REQUIREMENT: Here is a block of records. Copy every line in it that includes "potential".

Collected data:
···

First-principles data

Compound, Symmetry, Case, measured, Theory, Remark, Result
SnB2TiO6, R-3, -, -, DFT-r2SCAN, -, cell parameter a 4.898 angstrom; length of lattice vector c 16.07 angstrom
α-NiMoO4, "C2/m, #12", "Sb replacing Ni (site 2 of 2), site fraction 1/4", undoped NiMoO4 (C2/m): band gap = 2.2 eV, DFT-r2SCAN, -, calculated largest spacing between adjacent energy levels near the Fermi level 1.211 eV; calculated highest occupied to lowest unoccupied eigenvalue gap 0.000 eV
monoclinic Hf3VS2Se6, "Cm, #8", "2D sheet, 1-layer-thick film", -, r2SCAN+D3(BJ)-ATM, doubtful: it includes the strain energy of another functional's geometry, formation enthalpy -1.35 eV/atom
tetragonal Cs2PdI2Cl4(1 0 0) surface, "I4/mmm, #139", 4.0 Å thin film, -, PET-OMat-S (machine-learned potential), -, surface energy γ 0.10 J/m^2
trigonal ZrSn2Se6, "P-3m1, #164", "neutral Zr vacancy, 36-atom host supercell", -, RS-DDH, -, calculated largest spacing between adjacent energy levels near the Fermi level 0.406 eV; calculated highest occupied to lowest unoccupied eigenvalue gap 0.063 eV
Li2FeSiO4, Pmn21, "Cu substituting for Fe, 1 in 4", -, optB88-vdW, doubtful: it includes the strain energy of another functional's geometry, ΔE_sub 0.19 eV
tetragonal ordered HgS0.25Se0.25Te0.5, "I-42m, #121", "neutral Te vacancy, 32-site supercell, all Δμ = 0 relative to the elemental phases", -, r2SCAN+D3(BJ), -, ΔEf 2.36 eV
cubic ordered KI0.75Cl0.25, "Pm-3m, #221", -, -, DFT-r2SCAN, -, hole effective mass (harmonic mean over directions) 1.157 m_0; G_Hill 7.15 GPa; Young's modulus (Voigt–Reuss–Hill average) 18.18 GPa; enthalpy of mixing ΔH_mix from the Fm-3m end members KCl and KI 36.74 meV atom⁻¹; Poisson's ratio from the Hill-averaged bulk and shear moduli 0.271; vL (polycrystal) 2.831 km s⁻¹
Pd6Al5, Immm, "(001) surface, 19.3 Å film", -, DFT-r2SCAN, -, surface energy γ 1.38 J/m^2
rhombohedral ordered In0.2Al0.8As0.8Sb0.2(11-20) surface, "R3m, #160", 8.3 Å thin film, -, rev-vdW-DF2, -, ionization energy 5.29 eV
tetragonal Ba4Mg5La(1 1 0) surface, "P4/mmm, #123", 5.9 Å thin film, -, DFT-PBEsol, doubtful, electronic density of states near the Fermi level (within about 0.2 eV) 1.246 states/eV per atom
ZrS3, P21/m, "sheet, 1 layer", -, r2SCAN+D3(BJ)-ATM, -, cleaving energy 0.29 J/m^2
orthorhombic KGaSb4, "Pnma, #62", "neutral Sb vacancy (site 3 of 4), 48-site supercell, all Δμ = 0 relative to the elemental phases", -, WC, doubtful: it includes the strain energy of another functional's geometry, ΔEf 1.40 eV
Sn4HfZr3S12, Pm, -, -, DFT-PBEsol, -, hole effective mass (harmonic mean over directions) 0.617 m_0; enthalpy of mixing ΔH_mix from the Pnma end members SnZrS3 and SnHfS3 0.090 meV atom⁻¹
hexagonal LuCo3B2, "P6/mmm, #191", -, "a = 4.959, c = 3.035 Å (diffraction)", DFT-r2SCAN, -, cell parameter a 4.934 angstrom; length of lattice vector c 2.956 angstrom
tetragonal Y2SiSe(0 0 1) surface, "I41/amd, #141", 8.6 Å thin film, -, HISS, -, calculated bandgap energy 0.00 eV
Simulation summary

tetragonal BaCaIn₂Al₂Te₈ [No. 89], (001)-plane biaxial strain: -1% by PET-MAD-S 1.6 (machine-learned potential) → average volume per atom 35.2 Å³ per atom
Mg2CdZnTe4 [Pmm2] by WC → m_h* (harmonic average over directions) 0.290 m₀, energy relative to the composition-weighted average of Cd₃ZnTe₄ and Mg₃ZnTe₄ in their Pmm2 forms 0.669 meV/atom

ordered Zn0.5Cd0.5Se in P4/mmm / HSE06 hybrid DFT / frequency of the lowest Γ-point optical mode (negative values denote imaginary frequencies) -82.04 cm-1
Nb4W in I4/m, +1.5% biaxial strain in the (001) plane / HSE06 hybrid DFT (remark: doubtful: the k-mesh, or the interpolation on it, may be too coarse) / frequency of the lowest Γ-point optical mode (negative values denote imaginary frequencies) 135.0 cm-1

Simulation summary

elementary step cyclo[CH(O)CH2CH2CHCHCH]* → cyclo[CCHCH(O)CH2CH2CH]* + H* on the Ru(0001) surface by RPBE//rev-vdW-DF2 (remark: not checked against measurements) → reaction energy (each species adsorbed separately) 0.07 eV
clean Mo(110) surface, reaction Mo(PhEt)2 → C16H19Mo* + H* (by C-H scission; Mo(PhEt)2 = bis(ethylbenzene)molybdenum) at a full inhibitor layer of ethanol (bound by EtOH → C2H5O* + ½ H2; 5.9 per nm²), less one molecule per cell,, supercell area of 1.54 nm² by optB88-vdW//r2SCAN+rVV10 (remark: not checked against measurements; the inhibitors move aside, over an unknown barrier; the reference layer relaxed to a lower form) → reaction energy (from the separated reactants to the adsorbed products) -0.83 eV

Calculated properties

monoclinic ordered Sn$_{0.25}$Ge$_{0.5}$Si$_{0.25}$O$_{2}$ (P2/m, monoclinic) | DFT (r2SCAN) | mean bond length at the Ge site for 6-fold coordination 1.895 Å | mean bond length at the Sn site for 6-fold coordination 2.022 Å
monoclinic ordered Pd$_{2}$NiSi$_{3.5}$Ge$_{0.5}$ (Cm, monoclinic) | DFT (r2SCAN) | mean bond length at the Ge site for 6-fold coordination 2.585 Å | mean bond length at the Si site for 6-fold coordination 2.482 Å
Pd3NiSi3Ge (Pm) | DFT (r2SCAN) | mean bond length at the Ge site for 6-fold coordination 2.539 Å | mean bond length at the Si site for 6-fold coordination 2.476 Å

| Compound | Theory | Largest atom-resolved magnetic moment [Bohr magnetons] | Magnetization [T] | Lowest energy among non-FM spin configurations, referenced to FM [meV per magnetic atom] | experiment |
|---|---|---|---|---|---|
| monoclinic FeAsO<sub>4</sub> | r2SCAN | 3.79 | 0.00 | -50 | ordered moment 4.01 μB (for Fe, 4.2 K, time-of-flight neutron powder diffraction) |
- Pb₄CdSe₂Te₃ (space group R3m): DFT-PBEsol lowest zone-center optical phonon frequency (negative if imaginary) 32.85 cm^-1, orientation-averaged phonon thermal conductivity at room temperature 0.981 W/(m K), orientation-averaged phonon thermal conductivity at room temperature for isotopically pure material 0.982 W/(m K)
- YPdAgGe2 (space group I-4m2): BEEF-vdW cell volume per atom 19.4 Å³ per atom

···

RESPONSE TO THE TASK:
tetragonal Cs2PdI2Cl4(1 0 0) surface, "I4/mmm, #139", 4.0 Å thin film, -, PET-OMat-S (machine-learned potential), -, surface energy γ 0.10 J/m^2
tetragonal BaCaIn₂Al₂Te₈ [No. 89], (001)-plane biaxial strain: -1% by PET-MAD-S 1.6 (machine-learned potential) → average volume per atom 35.2 Å³ per atom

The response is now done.